TASK SET:
- a) According to the text on learning to read, in which words are syllable boundaries still marked with dashes in the second year?
- b) List all the rows of five syllables that are written out in the text on learning to read.

TEXT PROVIDED:

I agree. My older daughter was learning to read before school, and we started with the usual here in Argentina:

  ma, me, mi, mo, mu
  pa, pe, pi, po, pu
  sa, se, si, so, su
  ...
after a few more rows, we expected her to generalize because she is very smart, but it's harder than what we expected and we have to told her all the 21x5 cases. (The first cases were harder, and the lasts got easier.). I don't remember about the longer silabes like "pra", "bla", ... and there are weird words like "consternado" but I guess it was not obvious.
Yes, I think it will be somewhat random how many cases each child needs to be taught before they generalize. One thing I forgot to mention is that for polysyllabic words, they use a learning aid here: in the beginning, the syllable boundaries are marked with dashes in all text and in the second year, only in longer words. I don't know if it works in Spanish too, something like this: "A-yer ce-na-mos cons-ter-na-dos." Again, I think it's unnecessary for some children but helps others to keep learning while gaining more experience with the syllables.

DATA SHOWN:
| Mn–F | 1.807 | 1 | 0.0020 | 0.0021 | 0.0022 | 0.0024 | 0.0029 | 0.0036 | 94% |
| Mn–F | 1.816 | 1 | 0.0021 | 0.0022 | 0.0023 | 0.0026 | 0.0032 | 0.0040 | 94% |
| Mn–F | 1.821 | 1 | 0.0021 | 0.0022 | 0.0024 | 0.0027 | 0.0033 | 0.0041 | 93% |
| Mn–F | 1.839 | 1 | 0.0023 | 0.0023 | 0.0025 | 0.0028 | 0.0036 | 0.0044 | 92% |
| Se–F | 1.702 | 1 | 0.0016 | 0.0016 | 0.0017 | 0.0018 | 0.0022 | 0.0026 | 96% |
| Se–F | 1.734 | 1 | 0.0018 | 0.0020 | 0.0023 | 0.0026 | 0.0034 | 0.0042 | 97% |
| Se–F | 1.806 | 1 | 0.0021 | 0.0021 | 0.0023 | 0.0027 | 0.0034 | 0.0042 | 97% |
| Se–F | 1.835 | 1 | 0.0024 | 0.0026 | 0.0031 | 0.0038 | 0.0051 | 0.0065 | 95% |
| Se–F | 2.137 | 1 | 0.0055 | 0.0101 | 0.0173 | 0.0249 | 0.0367 | 0.0486 | 71% |
| Pt–F | 1.897 | 1 | 0.0015 | 0.0015 | 0.0016 | 0.0017 | 0.0021 | 0.0025 | 96% |
| Pt–F | 1.921 | 1 | 0.0016 | 0.0016 | 0.0017 | 0.0019 | 0.0023 | 0.0028 | 95% |
| Pt–F | 1.921 | 1 | 0.0016 | 0.0017 | 0.0017 | 0.0019 | 0.0023 | 0.0028 | 96% |
| Pt–F | 1.921 | 1 | 0.0016 | 0.0016 | 0.0017 | 0.0019 | 0.0023 | 0.0028 | 95% |
| Pt–F | 1.924 | 1 | 0.0017 | 0.0017 | 0.0018 | 0.0019 | 0.0024 | 0.0029 | 94% |
| Pt–F | 1.926 | 1 | 0.0017 | 0.0017 | 0.0017 | 0.0019 | 0.0024 | 0.0029 | 95% |
| Pt–F | 1.932 | 1 | 0.0017 | 0.0017 | 0.0017 | 0.0019 | 0.0023 | 0.0029 | 95% |
| Pt–F | 1.934 | 1 | 0.0017 | 0.0017 | 0.0018 | 0.0020 | 0.0024 | 0.0030 | 95% |
| Pt–F | 1.935 | 1 | 0.0017 | 0.0017 | 0.0018 | 0.0021 | 0.0025 | 0.0031 | 95% |
| Pt–F | 1.936 | 1 | 0.0017 | 0.0017 | 0.0018 | 0.0020 | 0.0024 | 0.0030 | 94% |
| Pt–F | 1.943 | 1 | 0.0017 | 0.0017 | 0.0018 | 0.0021 | 0.0025 | 0.0031 | 93% |
| Pt–F | 1.964 | 1 | 0.0018 | 0.0018 | 0.0020 | 0.0022 | 0.0028 | 0.0035 | 94% |
| Pb–F | 2.188 | 1 | 0.0025 | 0.0027 | 0.0034 | 0.0043 | 0.0058 | 0.0074 | 91% |
| Pb–F | 2.195 | 1 | 0.0026 | 0.0028 | 0.0034 | 0.0043 | 0.0059 | 0.0076 | 91% |
| Pb–F | 2.204 | 1 | 0.0028 | 0.0030 | 0.0037 | 0.0048 | 0.0065 | 0.0084 | 89% |
| Pb–F | 2.257 | 1 | 0.0032 | 0.0036 | 0.0047 | 0.0062 | 0.0087 | 0.0113 | 84% |
| Pb–F | 2.266 | 1 | 0.0035 | 0.0042 | 0.0058 | 0.0078 | 0.0111 | 0.0145 | 85% |
| Pb–F | 2.373 | 1 | 0.0034 | 0.0050 | 0.0080 | 0.0112 | 0.0162 | 0.0213 | 80% |
| Pb–F | 2.382 | 1 | 0.0034 | 0.0044 | 0.0067 | 0.0092 | 0.0132 | 0.0173 | 83% |
| Pb–F | 2.391 | 1 | 0.0048 | 0.0071 | 0.0114 | 0.0162 | 0.0237 | 0.0313 | 72% |
| Pb–F | 2.422 | 1 | 0.0047 | 0.0066 | 0.0104 | 0.0147 | 0.0214 | 0.0283 | 60% |
| Pb–F | 2.424 | 1 | 0.0048 | 0.0068 | 0.0109 | 0.0154 | 0.0225 | 0.0297 | 71% |
| Pb–F | 2.459 | 1 | 0.0043 | 0.0060 | 0.0096 | 0.0136 | 0.0198 | 0.0261 | 76% |
| Pb–F | 2.512 | 1 | 0.0050 | 0.0068 | 0.0109 | 0.0154 | 0.0225 | 0.0297 | 72% |
| Pb–F | 2.549 | 1 | 0.0054 | 0.0079 | 0.0129 | 0.0184 | 0.0270 | 0.0358 | 61% |
| Pb–F | 2.557 | 1 | 0.0044 | 0.0073 | 0.0123 | 0.0177 | 0.0260 | 0.0344 | 55% |
| Pb–F | 2.598 | 1 | 0.0049 | 0.0085 | 0.0145 | 0.0210 | 0.0309 | 0.0409 | 60% |
| Pb–F | 2.618 | 1 | 0.0056 | 0.0090 | 0.0151 | 0.0217 | 0.0320 | 0.0423 | 65% |
| Pb–F | 2.654 | 1 | 0.0054 | 0.0086 | 0.0143 | 0.0206 | 0.0303 | 0.0400 | 65% |
| Pb–F | 2.719 | 1 | 0.0056 | 0.0087 | 0.0147 | 0.0211 | 0.0311 | 0.0412 | 58% |
| Pb–F | 2.727 | 1 | 0.0064 | 0.0115 | 0.0203 | 0.0295 | 0.0436 | 0.0579 | 48% |
| Pb–F | 2.731 | 1 | 0.0052 | 0.0098 | 0.0172 | 0.0249 | 0.0368 | 0.0488 | 47% |
| Pb–F | 2.781 | 1 | 0.0064 | 0.0106 | 0.0184 | 0.0267 | 0.0395 | 0.0523 | 62% |
| Pb–F | 2.786 | 1 | 0.0073 | 0.0141 | 0.0252 | 0.0369 | 0.0547 | 0.0726 | 42% |
| Pb–F | 2.823 | 1 | 0.0068 | 0.0120 | 0.0210 | 0.0305 | 0.0452 | 0.0600 | 49% |
| Pb–F | 2.834 | 1 | 0.0085 | 0.0217 | 0.0408 | 0.0603 | 0.0899 | 0.1196 | 26% |
| Pb–F | 2.836 | 1 | 0.0091 | 0.0246 | 0.0466 | 0.0690 | 0.1028 | 0.1368 | 36% |
| Pb–F | 2.864 | 1 | 0.0066 | 0.0197 | 0.0374 | 0.0553 | 0.0824 | 0.1096 | 5% |
| Pb–F | 2.885 | 1 | 0.0075 | 0.0142 | 0.0255 | 0.0373 | 0.0553 | 0.0735 | 41% |
| Pb–F | 2.895 | 1 | 0.0061 | 0.0103 | 0.0177 | 0.0257 | 0.0379 | 0.0502 | 41% |
| Pb–F | 2.916 | 1 | 0.0075 | 0.0154 | 0.0279 | 0.0410 | 0.0609 | 0.0809 | 23% |
| Pb–F | 2.930 | 1 | 0.0088 | 0.0193 | 0.0356 | 0.0525 | 0.0781 | 0.1038 | 16% |

Where a shell is narrow, a measurement sees its thermal σ² and the static variance of its lengths added together. By kind, and split at any gap of over 0.2 Å, these are:

| Pair | Contacts in the primitive cell | Mean length (Å) | Static variance (Å²) | Thermal σ² at 20 K (Å²) | At 300 K | Range of lengths (Å) | Range of σ² at 300 K |
| --- | --- | --- | --- | --- | --- | --- | --- |
| C–F | 4 | 1.316 | 0.0000 | 0.0019 | 0.0020 | 1.311 to 1.323 | 0.0019 to 0.0021 |
| Na–F | 21 | 2.343 | 0.0079 | 0.0082 | 0.0282 | 2.229 to 2.555 | 0.0121 to 0.0736 |
| Si–F | 6 | 1.688 | 0.0008 | 0.0023 | 0.0028 | 1.650 to 1.721 | 0.0023 to 0.0033 |
| Mn–F | 6 | 1.809 | 0.0004 | 0.0021 | 0.0025 | 1.771 to 1.839 | 0.0022 to 0.0028 |
| Se–F from 1.70 Å | 4 | 1.769 | 0.0029 | 0.0020 | 0.0027 | 1.702 to 1.835 | 0.0018 to 0.0038 |
| Se–F from 2.14 Å | 1 | 2.137 | 0.0000 | 0.0055 | 0.0249 | 2.137 to 2.137 | 0.0249 to 0.0249 |
| Pt–F | 12 | 1.929 | 0.0002 | 0.0017 | 0.0020 | 1.897 to 1.964 | 0.0017 to 0.0022 |
| Pb–F | 30 | 2.593 | 0.0560 | 0.0054 | 0.0244 | 2.188 to 2.930 | 0.0043 to 0.0690 |

The mean σ² of each kind of near contact in S167. A stiff bond has a small value that rises slowly.

#### Pair distribution

Every pair within 13.5 Å adds a Gaussian of variance σ² at its distance. With ρᵢⱼ(r) the pairs of two elements per Å and per atom, each counted from both of its atoms, ρ the atoms per Å³ and w an element's weight, G(r) = Σ wᵢ·wⱼ·ρᵢⱼ(r)/(⟨w⟩²·r) − 4πr·ρ. Here ρ = 1/14.220. For X-rays w is taken as the atomic number, and for neutrons it is the natural element's scattering length in pymatgen's table. That length is negative for Mn, whose pairs with the other elements give negative peaks. At 300 K, in 1/Å²:

| r (Å) | X-rays | neutrons |
| --- | --- | --- |
| 1.20 | −1.05 | −1.01 |
| 1.30 | −0.99 | 0.00 |
| 1.40 | −1.21 | −1.04 |
| 1.50 | −1.32 | −1.32 |
| 1.60 | −1.27 | −1.14 |
| 1.70 | −0.72 | −0.41 |
| 1.80 | −0.47 | −1.48 |
| 1.90 | 2.22 | 1.27 |
| 2.00 | −0.35 | −0.54 |
| 2.10 | −1.19 | −0.71 |
| 2.20 | −0.35 | 0.12 |
| 2.30 | −0.36 | 0.36 |
| 2.40 | −0.27 | 0.94 |
| 2.50 | −0.33 | 0.88 |
| 2.60 | −0.38 | 1.08 |
| 2.70 | −0.44 | 1.29 |
| 2.80 | −0.65 | 1.02 |
| 2.90 | −0.98 | 0.40 |
| 3.00 | −1.29 | −0.11 |
| 3.10 | −1.50 | −0.48 |
| 3.20 | −1.58 | −0.77 |
| 3.30 | −1.35 | −0.85 |
| 3.40 | −0.61 | −0.83 |
| 3.50 | 0.34 | −0.87 |
| 3.60 | 0.80 | −0.62 |
| 3.70 | 1.00 | −0.64 |
| 3.80 | 1.65 | −0.29 |
| 3.90 | 1.95 | 0.00 |
| 4.00 | 1.75 | −0.08 |
| 4.10 | 1.76 | 0.07 |
| 4.20 | 1.90 | 0.21 |
| 4.30 | 1.80 | 0.27 |
| 4.40 | 0.76 | 0.17 |
| 4.50 | −0.08 | 0.08 |
| 4.60 | −0.31 | 0.14 |
| 4.70 | −0.24 | 0.31 |
| 4.80 | −0.05 | 0.53 |
| 4.90 | 0.01 | 0.70 |
| 5.00 | −0.15 | 0.73 |
| 5.10 | −0.40 | 0.61 |
| 5.20 | −0.67 | 0.40 |
| 5.30 | −1.00 | 0.13 |
| 5.40 | −1.30 | −0.12 |
| 5.50 | −1.38 | −0.29 |
| 5.60 | −1.29 | −0.34 |
| 5.70 | −1.21 | −0.32 |
| 5.80 | −1.17 | −0.29 |
| 5.90 | −1.08 | −0.24 |
| 6.00 | −0.86 | −0.16 |
| 6.10 | −0.51 | −0.08 |
| 6.20 | −0.13 | −0.03 |
| 6.30 | 0.16 | −0.01 |
| 6.40 | 0.30 | −0.01 |
| 6.50 | 0.34 | 0.01 |
| 6.60 | 0.35 | 0.03 |
| 6.70 | 0.36 | 0.06 |
| 6.80 | 0.35 | 0.09 |
| 6.90 | 0.34 | 0.14 |
| 7.00 | 0.35 | 0.21 |
| 7.10 | 0.39 | 0.24 |
| 7.20 | 0.46 | 0.22 |
| 7.30 | 0.49 | 0.13 |
| 7.40 | 0.36 | −0.02 |
| 7.50 | 0.08 | −0.19 |
| 7.60 | −0.22 | −0.33 |
| 7.70 | −0.43 | −0.38 |
| 7.80 | −0.52 | −0.32 |
| 7.90 | −0.51 | −0.20 |
| 8.00 | −0.42 | −0.07 |

The reduced pair distribution function of S167 at 20 and 300 K, weighted for X-rays and for neutrons. The peaks' widths come from harmonic vibration alone, with no instrument's blur.

#### Kinetic energies and isotopes

An atom's kinetic energy K is half of its share of every mode's energy, and its mean force constant is its mass times its mean square angular frequency. K exceeds the classical 3kT/2 by an amount that, when hot, goes as the force constant over the mass, so among one element's sites the stiffest draws the heavy isotopes most. Modes too soft to count elsewhere are given their classical energy here. For a nominal isotope one unit heavier than the element's mean mass m, whether or not it has one, ln β = (K/kT − 3/2)/(m + 1), to first order in the mass. For the first site below at 300 K that is (104.433/25.852 − 1.5)/(12.01 + 1) = 195.19×10⁻³. Between two phases at equilibrium the difference of their 1000 ln β is the vibrational part of the fractionation, per thousand. In the heaviest elements the nucleus's size matters more.

| Element | Atoms | Nearest neighbour (Å) | K at 20 K (meV) | K at 300 K | K at 600 K | Force constant (N/m) | 1000 ln β at 300 K | At 600 K |
| --- | --- | --- | --- | --- | --- | --- | --- | --- |
| C | 1 | 1.311 | 98.986 | 104.433 | 120.504 | 937 | 195.19 | 63.84 |
| F | 1 | 1.799 | 28.855 | 47.657 | 82.305 | 147 | 17.17 | 4.59 |
| F | 1 | 1.921 | 29.585 | 48.295 | 82.683 | 159 | 18.41 | 4.96 |
| F | 1 | 1.709 | 31.774 | 49.301 | 83.197 | 174 | 20.35 | 5.46 |
| F | 1 | 1.650 | 32.669 | 50.341 | 83.877 | 197 | 22.37 | 6.11 |
| F | 1 | 1.311 | 37.044 | 55.942 | 87.661 | 329 | 33.20 | 9.77 |
| F | 1 | 2.266 | 22.036 | 43.371 | 79.912 | 72 | 8.88 | 2.28 |
| F | 1 | 1.816 | 29.107 | 47.438 | 82.153 | 142 | 16.75 | 4.45 |
| F | 1 | 1.702 | 34.816 | 51.595 | 84.568 | 219 | 24.79 | 6.78 |
| F | 1 | 1.934 | 29.507 | 48.031 | 82.517 | 153 | 17.90 | 4.80 |
| F | 1 | 1.935 | 28.257 | 47.819 | 82.423 | 151 | 17.49 | 4.71 |
| F | 1 | 1.921 | 29.003 | 48.151 | 82.611 | 157 | 18.13 | 4.89 |
| F | 1 | 1.926 | 30.471 | 48.516 | 82.786 | 162 | 18.84 | 5.06 |
| F | 1 | 1.897 | 30.239 | 49.029 | 83.134 | 174 | 19.83 | 5.39 |
| F | 1 | 1.936 | 30.994 | 48.677 | 82.864 | 164 | 19.15 | 5.13 |
| F | 1 | 1.771 | 28.660 | 47.941 | 82.500 | 153 | 17.72 | 4.78 |
| F | 1 | 1.734 | 29.743 | 48.815 | 82.994 | 169 | 19.41 | 5.26 |
| F | 1 | 1.807 | 30.071 | 48.091 | 82.522 | 153 | 18.01 | 4.80 |
| F | 1 | 1.806 | 27.187 | 47.171 | 82.031 | 138 | 16.23 | 4.33 |
| F | 1 | 1.921 | 31.207 | 48.907 | 83.008 | 169 | 19.59 | 5.27 |
| F | 1 | 1.943 | 30.660 | 48.348 | 82.668 | 158 | 18.51 | 4.94 |
| F | 1 | 1.323 | 35.872 | 55.237 | 87.166 | 311 | 31.84 | 9.29 |
| F | 1 | 1.319 | 36.779 | 55.447 | 87.296 | 315 | 32.24 | 9.42 |
| F | 1 | 1.660 | 32.103 | 50.075 | 83.721 | 192 | 21.85 | 5.96 |
| F | 1 | 1.675 | 32.973 | 50.151 | 83.723 | 192 | 22.00 | 5.96 |
| F | 1 | 1.721 | 31.098 | 48.880 | 82.956 | 167 | 19.54 | 5.22 |
| F | 1 | 1.713 | 31.804 | 49.193 | 83.129 | 172 | 20.15 | 5.39 |
| F | 1 | 1.839 | 26.995 | 46.394 | 81.576 | 124 | 14.73 | 3.89 |
| F | 1 | 2.137 | 21.809 | 43.467 | 79.974 | 74 | 9.07 | 2.34 |
| F | 1 | 1.821 | 29.007 | 47.353 | 82.109 | 140 | 16.59 | 4.40 |
| F | 1 | 1.835 | 25.485 | 46.194 | 81.479 | 121 | 14.34 | 3.79 |
| F | 1 | 1.311 | 36.444 | 55.773 | 87.561 | 325 | 32.87 | 9.68 |
| F | 1 | 2.188 | 22.126 | 44.271 | 80.431 | 88 | 10.63 | 2.78 |
| F | 1 | 1.964 | 28.143 | 47.234 | 82.059 | 139 | 16.36 | 4.36 |
| F | 1 | 1.932 | 29.437 | 48.162 | 82.601 | 156 | 18.15 | 4.88 |
| F | 1 | 1.924 | 29.419 | 48.070 | 82.550 | 155 | 17.97 | 4.83 |
| F | 1 | 2.204 | 23.255 | 44.122 | 80.315 | 84 | 10.34 | 2.67 |
| Na | 1 | 2.247 | 15.087 | 41.185 | 78.782 | 45 | 3.88 | 0.99 |
| Na | 1 | 2.229 | 16.042 | 41.316 | 78.847 | 47 | 4.09 | 1.04 |
| Na | 1 | 2.254 | 13.345 | 40.574 | 78.467 | 33 | 2.90 | 0.73 |
| Na | 1 | 2.261 | 14.576 | 40.763 | 78.562 | 37 | 3.20 | 0.81 |
| Si | 1 | 1.650 | 53.384 | 63.650 | 91.624 | 658 | 33.08 | 9.36 |
| Mn | 1 | 1.771 | 36.175 | 52.586 | 85.106 | 680 | 9.55 | 2.61 |
| Se | 1 | 1.702 | 24.920 | 46.909 | 81.953 | 567 | 3.93 | 1.06 |
| Pt | 1 | 1.897 | 18.302 | 44.164 | 80.457 | 923 | 1.06 | 0.29 |
| Pt | 1 | 1.921 | 18.414 | 44.276 | 80.522 | 944 | 1.08 | 0.29 |
| Pb | 1 | 2.257 | 7.510 | 39.447 | 77.896 | 112 | 0.12 | 0.03 |
| Pb | 1 | 2.195 | 7.806 | 39.597 | 77.974 | 138 | 0.15 | 0.04 |
| Pb | 1 | 2.266 | 7.092 | 39.413 | 77.879 | 107 | 0.12 | 0.03 |
| Pb | 1 | 2.188 | 7.486 | 39.462 | 77.904 | 115 | 0.13 | 0.03 |

### Limits

As a test, six supercells were drawn from the harmonic phonons' own distribution of displacements, with zero-point motion. This is the rms force that the harmonic constants miss in them, as a share of the whole, at the first of 100, 300 and 600 K where it passes 40%. A large share need not shift an element's mean frequency much.

| T (K) | All atoms of S167 | C | F | Na | Si | Mn | Se | Pt | Pb |
| --- | --- | --- | --- | --- | --- | --- | --- | --- | --- |
| 100 | 32% | 24% | 39% | 42% | 20% | 19% | 23% | 19% | 26% |
| 300 | 78% | 39% | 81% | 98% | 35% | 21% | 35% | 23% | 47% |

The motion is harmonic, so the peaks are symmetric. These values have no error bar of their own. With the force constants interpolated between the supercell's own wave vectors, S167 has imaginary modes down to 0.70i THz, which are left out of any sum that meets them. At Γ, where nothing is interpolated, the lowest is 0.70i THz. So the structure may distort when cold, and values that hang on the lowest modes are unsure. The potential has no spins, so magnetic order, its heat capacity and its coupling to the lattice are left out. In S167 78% of the rms force at 300 K isn't harmonic, so its values at that temperature and above are rough. For Na in S167 42% of the rms force isn't harmonic at 100 K, so that element's motion is rough from there. No separate long-range electric term is added to the phonons, so the splitting of longitudinal from transverse optical modes is missing at Γ and rough near it. The Na–F shell has no clear end, as the next distance after 2.555 Å is 2.769 Å. The Pb–F shell has no clear end, as the next distance after 2.930 Å is 3.064 Å.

TASK RESULTS:
- a) Only in longer words.

- b)
ma, me, mi, mo, mu
pa, pe, pi, po, pu
sa, se, si, so, su